I pretend to act dumb about math and money. And sometimes I do things like spending five grand to see The Eras Tour … four times.

I don’t regret it. I would have regretted NOT doing it.

Also, I used a combo of cash and credit, and I paid off that credit as soon as I could.

But I am also pretty smart about money. My mom became the family caregiver, yes, but she turned out to be a phenomenal saver and accountant.

And among the compliments she showered on me, was that I was very good at that myself.

Anyway, hearing concerns about sad broker accounts hit me hard.

After all, Little Miss Speculative Risk Lover over here bought a bunch of quantum stocks and saw those drop 50% last Wednesday. In one day. Fuckin ouch.

So I sold off my DOGE and a couple cryptos to get liquid again.

Yes I should have kept DOGE for FOTUS’ inauguration. But I was getting nervy and I wanted my profits banked while I wait for quantum to crawl all Mr. Hankey-like out of the shitter.

Look, we don’t live in a fair world. Continuous employment is not guaranteed unless you’re Howler, probably. Being able to get a new job at the same/better salary, within a year, is a pipe dream.

Fascism and the adjudicated rapist rattling stocks on an hourly basis is really the only guarantee.

Also your house could get sold out from under you or engulfed in a wildfire.

And all the cash and jewelry you stuck in a fire box in your freezer could get washed out to sea in a hurricane.

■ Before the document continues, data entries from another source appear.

Simulation summary

r2SCAN+rVV10 run on VGa₃O₇ in R3m, +2% equibiaxial strain in (112̄0) finished: average volume per atom = 12.0 Å³ per atom
HSE06 run on ordered CGe₀.₆Si₀.₄ in R3m finished: average volume per atom = 11.3 Å³ per atom
B3PW91 run on CuCd2AlS4 in I-4 finished: average volume per atom = 22.0 Å³ per atom
HSE06 run on MgCd5S2Te4 in P3m1 finished: average volume per atom = 31.5 Å³ per atom
TM run on Al₂AgB₆ in P6/mmm finished: average volume per atom = 9.0 Å³ per atom
PET-OMat-S (machine-learned potential) run on Al₃PSb₂ in I4̄m2, P = 3 GPa finished: average volume per atom = 25.5 Å³ per atom
LDA run on NiZnSc₄Mg₄ in Cmmm finished: average volume per atom = 19.3 Å³ per atom
HSE06 run on B2 CuPd in Pm3̄m, P = 12 GPa finished: average volume per atom = 12.6 Å³ per atom [lab value: CuPd (Pm-3m) at ambient pressure: volume 13.34 Å³/atom (diffraction)]
SevenNet-0 (machine-learned potential) run on GaZnMn in P4/nmm finished: average volume per atom = 15.3 Å³ per atom
MACE-MPA-0 (machine-learned potential) run on Ni₂BaSi in R3̄m finished: average volume per atom = 20.3 Å³ per atom
r2SCAN run on ZnNaAs in P4/nmm finished: average volume per atom = 20.1 Å³ per atom
r2SCAN run on Ag₂Au₃ in C2/m finished: average volume per atom = 17.4 Å³ per atom
HSEsol run on B5N2PAs2 in R3m finished: average volume per atom = 9.9 Å³ per atom
MACE-MPA-0 (machine-learned potential) run on Fe₂AsPTe₂ in P1̄ finished: average volume per atom = 17.1 Å³ per atom
SCAN+rVV10 run on FeSi in R3̄m finished: average volume per atom = 10.0 Å³ per atom
PET-OMat-S (machine-learned potential) run on Ga₄HgZnAg₂Sm₂ in C222 finished: average volume per atom = 20.5 Å³ per atom
r2SCAN run on CuAuV₂ in P4/mmm finished: average volume per atom = 13.8 Å³ per atom
HSE06 run on In₂Al₂ZnCdO₈ in Cm finished: average volume per atom = 11.7 Å³ per atom
PET-MAD-S 1.6 (machine-learned potential) run on AlBNP in P3m1, -3% uniaxial strain along [1-100] finished: average volume per atom = 11.2 Å³ per atom
PBEsol run on Sn₃As₄ in P4̄3m finished: average volume per atom = 27.0 Å³ per atom
BEEF-vdW run on A15 Cr₃Si finished: average volume per atom = 11.5 Å³ per atom [lab value: volume 11.81 Å³/atom (diffraction)]
PET-OMat-S (machine-learned potential) run on Al₂GaInN₄ in I4̄2m, +2.4% equibiaxial strain in (001) finished: average volume per atom = 12.4 Å³ per atom
AM05 run on ZnAgAuPt in P4mm finished: average volume per atom = 15.4 Å³ per atom
N12 run on Ga₂CdHf in C2/m finished: average volume per atom = 17.6 Å³ per atom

And your mom could die and your favorite cat could die and all your friends could die (and have) and then you’re also broke and unemployed and your family heirlooms are gone and you can’t even find a steak knife to slit your wrists with.

Anyway.

When my person expressed fears, I showed her my tarot card of the day in response.

The Four of Swords.

I said, “If we feel a certain way, this card reminds us there are still options available to us to save our own day.”

She too is a reader. And she loved that response. She said she will meditate on that card as soon as we hang up.

I wish we all lived in a world where we didn’t have health care and 401(k)s and brokerage accounts and general well-being connected to something that can end at any moment, for whatever reason.

I also wish we could all just wander off into the woods and be able to find food, shelter and sanity whenever we wished.

And I really wish that, once you’ve had enough catastrophic losses in your life, you didn’t always still have to worry about the next one.